Cautionary Statement Regarding Forward-Looking Statements
This press release includes "forward-looking statements." Statements
that address activities or events that Copano believes will or may occur
in the future are forward-looking statements. These statements include,
but are not limited to, statements about our expectations relating to
consummating the Tender Offer and the related consent solicitation,
entering the Supplemental Indenture and the closing of the Notes
Offering. These statements are based on management's experience and
perception of historical trends, current conditions, expected future
developments and other factors management believes are reasonable.
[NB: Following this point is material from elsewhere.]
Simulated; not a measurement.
{"series": "Ta on B's site in different crystals, at a charge of +2, as a scatterer of heat", "what_changes": "the host, in order of its own conductivity", "about": "These values are gathered from the members' own records, and the series may have further members that aren't given here. A pair of members is compared in the methods that have both. The methods disagree on it if two put it in opposite orders, each by more than any stated margin, and it's otherwise too close to tell if one is within that margin. Signs are counted likewise. A percentage is null where the mean size is within the margin. Agreement between methods doesn't show that they're right.", "quantities": [{"quantity": "the thermal resistivity that 1e20 defects per cm³ add at 300 K, in m K/kW", "methods_and_checks": ["Each value is from VASP's force constants in that method, our T-matrix for one defect, and phono3py's Boltzmann equation. HSE06 and PBEsol take part of their force constants from r²SCAN, so the three aren't independent. Scattering by free carriers is left out, and for dopants that give them the measured added resistivity is typically four times r²SCAN's. For other impurities r²SCAN's is typically off by a factor of 1.6, either way. Both missed our pass mark of 1.5. Defects nearly always lower the conductivity, so the tally of signs says little here."], "members": [{"member": "BP", "note": "In r²SCAN the guest has moved 0.9 Å off the site of the B that it replaces, so it isn't a plain substitution.", "r²SCAN": 8.17, "HSE06": 7.75, "PBEsol": 8.3}, {"member": "cubic BN", "r²SCAN": 2.93, "HSE06": 2.81, "PBEsol": 2.88}], "agreement": {"all methods": {"on_each_member's_sign": {"agree": 2, "disagree": 0}, "on_each_pair's_order": {"agree": 1, "disagree": 0}}, "HSE06 against r²SCAN": {"on_each_member's_sign": {"agree": 2, "disagree": 0}, "on_each_pair's_order": {"agree": 1, "disagree": 0}, "mean_difference": -0.27, "mean_absolute_difference_as_percent_of_the_mean_size": 4.9, "mean_absolute_difference_in_changes_between_members_as_percent_of_their_mean_size": 5.7}, "PBEsol against r²SCAN": {"on_each_member's_sign": {"agree": 2, "disagree": 0}, "on_each_pair's_order": {"agree": 1, "disagree": 0}, "mean_difference": 0.04, "mean_absolute_difference_as_percent_of_the_mean_size": 1.6, "mean_absolute_difference_in_changes_between_members_as_percent_of_their_mean_size": 3.4}}}, {"quantity": "the fall in the conductivity, as a mean over directions, at 300 K with 1e20 defects per cm³, in per cent", "methods_and_checks": ["Each value is from VASP's force constants in that method, our T-matrix for one defect, and phono3py's Boltzmann equation. HSE06 and PBEsol take part of their force constants from r²SCAN, so the three aren't independent. Scattering by free carriers is left out, and for dopants that give them the measured added resistivity is typically four times r²SCAN's. For other impurities r²SCAN's is typically off by a factor of 1.6, either way. Both missed our pass mark of 1.5. Defects nearly always lower the conductivity, so the tally of signs says little here."], "members": [{"member": "BP", "note": "In r²SCAN the guest has moved 0.9 Å off the site of the B that it replaces, so it isn't a plain substitution.", "r²SCAN": 79.4, "HSE06": 80.6, "PBEsol": 80.4}, {"member": "cubic BN", "r²SCAN": 70.5, "HSE06": 71.8, "PBEsol": 71.5}], "agreement": {"margin": 1.0, "all methods": {"on_each_member's_sign": {"agree": 2, "disagree": 0}, "on_each_pair's_order": {"agree": 1, "disagree": 0}}, "HSE06 against r²SCAN": {"on_each_member's_sign": {"agree": 2, "disagree": 0}, "on_each_pair's_order": {"agree": 1, "disagree": 0}, "mean_difference": 1.25, "mean_absolute_difference_as_percent_of_the_mean_size": 1.7, "mean_absolute_difference_in_changes_between_members_as_percent_of_their_mean_size": 1.1}, "PBEsol against r²SCAN": {"on_each_member's_sign": {"agree": 2, "disagree": 0}, "on_each_pair's_order": {"agree": 1, "disagree": 0}, "mean_difference": 1.0, "mean_absolute_difference_as_percent_of_the_mean_size": 1.3, "mean_absolute_difference_in_changes_between_members_as_percent_of_their_mean_size": 0.0}}}, {"quantity": "the guest's mean stiffness against being moved alone, as a change in per cent from that of the atom that it replaces", "methods_and_checks": ["Each value is from VASP's force constants in that method, our T-matrix for one defect, and phono3py's Boltzmann equation. HSE06 and PBEsol take part of their force constants from r²SCAN, so the three aren't independent. Scattering by free carriers is left out, and for dopants that give them the measured added resistivity is typically four times r²SCAN's. For other impurities r²SCAN's is typically off by a factor of 1.6, either way. Both missed our pass mark of 1.5."], "members": [{"member": "BP", "note": "In r²SCAN the guest has moved 0.9 Å off the site of the B that it replaces, so it isn't a plain substitution.", "r²SCAN": 30.0, "HSE06": 26.0, "PBEsol": 26.0}, {"member": "cubic BN", "r²SCAN": 61.0, "HSE06": 55.0, "PBEsol": 56.0}], "agreement": {"margin": 2.0, "all methods": {"on_each_member's_sign": {"agree": 2, "disagree": 0}, "on_each_pair's_order": {"agree": 1, "disagree": 0}}, "HSE06 against r²SCAN": {"on_each_member's_sign": {"agree": 2, "disagree": 0}, "on_each_pair's_order": {"agree": 1, "disagree": 0}, "mean_difference": -5.0, "mean_absolute_difference_as_percent_of_the_mean_size": 11.0, "mean_absolute_difference_in_changes_between_members_as_percent_of_their_mean_size": 6.5}, "PBEsol against r²SCAN": {"on_each_member's_sign": {"agree": 2, "disagree": 0}, "on_each_pair's_order": {"agree": 1, "disagree": 0}, "mean_difference": -4.5, "mean_absolute_difference_as_percent_of_the_mean_size": 9.9, "mean_absolute_difference_in_changes_between_members_as_percent_of_their_mean_size": 3.2}}}]}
In₂N₂ at 1.7 Å, which ranks 0.29 J/m² behind: electron barrier 0.03 eV, hole barrier 1.57 eV, dipole −0.62 eV and work of separation 2.51 J/m², with a bare ionisation energy of 6.71 eV for InGaN₂ and Rh–N nearest across (its joined cell's furthest atom, of Ga, moved 0.23 Å; less sure, for charge in r²SCAN's own bands)"], "bonding": "shortest distance across 1.96 Å (Rh–N, the film's atom first); contacts within 1.17 times their covalent radii and 0.7 Å of both atoms' shortest: Rh–N 9.4 per nm² at 1.96–2.12 Å, Rh–In 12.6 per nm² at 2.52–3.04 Å", "structure": {"cell_A": [[5.45, 0.0, 0.0], [0.0, 11.697, 0.0], [0.0, 0.0, 48.0]], "symbols": "Ga Ga N N In In N N Ga Ga N N In In N N Ga Ga N N In In N N Ga Ga N N In In N N Ga Ga N N In In N N Ga Ga N N In In N N Ga Ga N N In In N N Ga Ga N N In In N N Ga Ga N N In In N N Ga Ga N N In In N N Ga Ga N N In In N N Ga Ga N N In In N N Ga Ga N N In In N N Ga Ga N N In In N N Rh Rh Rh Rh Rh Rh Rh Rh Rh Rh Rh Rh Rh Rh Rh Rh Rh Rh Rh Rh Rh Rh Rh Rh Rh Rh Rh Rh Rh Rh Rh Rh Rh Rh Rh Rh Rh Rh Rh Rh Rh Rh Rh Rh Rh Rh Rh Rh Rh Rh Rh Rh Rh Rh", "substrate_atoms": 112, "positions_from_the_learned_potential_A": [[2.82, 3.64, 7.33], [0.09, 2.21, 7.33], [4.62, 3.78, 7.0], [1.89, 2.07, 7.01], [5.43, 4.88, 8.64], [2.7, 0.97, 8.64], [2.15, 4.76, 8.75], [4.87, 1.09, 8.75], [2.74, 3.85, 10.42], [0.01, 2.0, 10.42], [4.68, 3.78, 10.37], [1.96, 2.07, 10.37], [0.0, 4.84, 12.05], [2.73, 1.01, 12.05], [2.17, 4.77, 12.05], [4.9, 1.08, 12.05], [2.73, 3.86, 13.72], [0.01, 1.99, 13.72], [4.68, 3.76, 13.72], [1.95, 2.09, 13.72], [0.0, 4.84, 15.4], [2.73, 1.01, 15.4], [2.17, 4.77, 15.4], [4.9, 1.08, 15.4], [2.73, 3.86, 17.07], [0.01, 1.99, 17.07], [4.68, 3.76, 17.07], [1.95, 2.09, 17.07], [0.0, 4.84, 18.74], [2.73, 1.01, 18.74], [2.17, 4.77, 18.74], [4.9, 1.08, 18.74], [2.73, 3.86, 20.41], [0.01, 1.99, 20.41], [4.68, 3.76, 20.41], [1.95, 2.09, 20.41], [0.0, 4.84, 22.08], [2.73, 1.01, 22.08], [2.17, 4.77, 22.08], [4.9, 1.08, 22.08], [2.73, 3.86, 23.75], [0.01, 1.99, 23.75], [4.68, 3.76, 23.75], [1.95, 2.09, 23.75], [0.01, 4.85, 25.38], [2.71, 1.0, 25.46], [2.16, 4.78, 25.36], [4.88, 1.1, 25.47], [2.73, 3.89, 26.98], [5.42, 2.08, 27.09], [4.65, 3.85, 27.06], [1.92, 2.12, 27.09], [5.42, 4.98, 28.77], [2.51, 1.72, 29.07], [2.12, 4.72, 28.61], [4.86, 1.66, 28.99], [2.82, 9.48, 7.33], [0.09, 8.06, 7.33], [4.62, 9.63, 7.0], [1.89, 7.91, 7.01], [5.43, 10.72, 8.64], [2.7, 6.82, 8.64], [2.15, 10.61, 8.75], [4.87, 6.94, 8.75], [2.74, 9.7, 10.42], [0.01, 7.85, 10.42], [4.68, 9.63, 10.37], [1.96, 7.92, 10.37], [0.0, 10.69, 12.05], [2.73, 6.86, 12.05], [2.17, 10.62, 12.05], [4.9, 6.93, 12.05], [2.73, 9.71, 13.72], [0.01, 7.84, 13.72], [4.68, 9.61, 13.72], [1.95, 7.93, 13.72], [0.0, 10.69, 15.4], [2.73, 6.86, 15.4], [2.17, 10.62, 15.4], [4.9, 6.93, 15.4], [2.73, 9.71, 17.07], [0.01, 7.84, 17.07], [4.68, 9.61, 17.07], [1.95, 7.93, 17.07], [0.0, 10.69, 18.74], [2.73, 6.86, 18.74], [2.17, 10.62, 18.74], [4.9, 6.93, 18.74], [2.73, 9.71, 20.41], [0.01, 7.84, 20.41], [4.68, 9.61, 20.41], [1.95, 7.93, 20.41], [0.0, 10.69, 22.08], [2.73, 6.86, 22.08], [2.17, 10.62, 22.08], [4.9, 6.93, 22.08], [2.73, 9.71, 23.75], [0.01, 7.84, 23.75], [4.68, 9.61, 23.75], [1.95, 7.93, 23.75], [5.43, 10.7, 25.46], [2.74, 6.84, 25.38], [2.16, 10.6, 25.47], [4.88, 6.91, 25.35], [2.7, 9.61, 27.09], [0.0, 7.81, 26.97], [4.64, 9.57, 27.08], [1.93, 7.85, 27.05], [5.23, 9.97, 29.06], [2.7, 6.73, 28.76], [2.13, 10.02, 28.99], [4.85, 6.99, 28.61], [4.88, 0.01, 41.0], [0.79, 9.76, 39.83], [2.16, 0.01, 38.48], [0.79, 9.76, 37.13], [4.88, 0.01, 35.84], [0.8, 9.73, 34.55], [4.87, 0.06, 33.18], [0.66, 9.8, 32.0], [4.88, 0.34, 30.46], [4.88, 7.81, 41.0], [0.79, 5.86, 39.83], [2.16, 7.81, 38.48], [0.79, 5.86, 37.13], [4.88, 7.81, 35.84], [0.79, 5.86, 34.49], [4.87, 7.75, 33.13], [0.79, 5.86, 31.8], [4.91, 7.81, 30.52], [4.88, 3.91, 41.0], [0.79, 1.96, 39.83], [2.16, 3.91, 38.48], [0.79, 1.96, 37.13], [4.88, 3.91, 35.84], [0.79, 1.99, 34.53], [4.87, 3.93, 33.06], [0.91, 1.92, 31.96], [4.88, 3.1, 30.33], [2.16, 0.01, 41.0], [3.52, 9.76, 39.83], [4.88, 0.01, 38.48], [3.51, 9.76, 37.13], [2.15, 0.01, 35.84], [3.51, 9.73, 34.54], [2.15, 11.66, 33.18], [3.63, 9.79, 31.97], [2.16, 11.34, 30.45], [2.16, 7.81, 41.0], [3.52, 5.86, 39.83], [4.88, 7.81, 38.48], [3.51, 5.86, 37.13], [2.15, 7.81, 35.84], [3.51, 5.86, 34.49], [2.15, 7.79, 33.07], [3.51, 5.86, 31.8], [2.14, 8.58, 30.36], [2.16, 3.91, 41.0], [3.52, 1.96, 39.83], [4.88, 3.91, 38.48], [3.51, 1.96, 37.13], [2.15, 3.91, 35.84], [3.52, 1.99, 34.54], [2.14, 3.97, 33.13], [3.39, 1.92,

Important factors that could cause actual results to differ materially
from those in the forward-looking statements include, without
limitation, the following risks and uncertainties, many of which are
beyond Copano's control: Copano's ability to satisfy the financing
condition relating to the Tender Offer, which requires Copano to
complete the Notes Offering; the volatility of prices and market demand
for natural gas and natural gas liquids; Copano's ability to continue to
obtain new sources of natural gas supply and retain its key customers;
the impact on volumes and resulting cash flow of technological, economic
and other uncertainties inherent in estimating future production and
producers' ability to drill and successfully complete and attach new
natural gas supplies and the availability of downstream transportation
systems and other facilities for natural gas and NGLs; higher
construction costs or project delays due to inflation, limited
availability of required resources, or the effects of environmental,
legal or other uncertainties; general economic conditions; the effects
of government regulations and policies; and other financial, operational
and legal risks and uncertainties detailed from time to time in Copano's
filings with the Securities and Exchange Commission.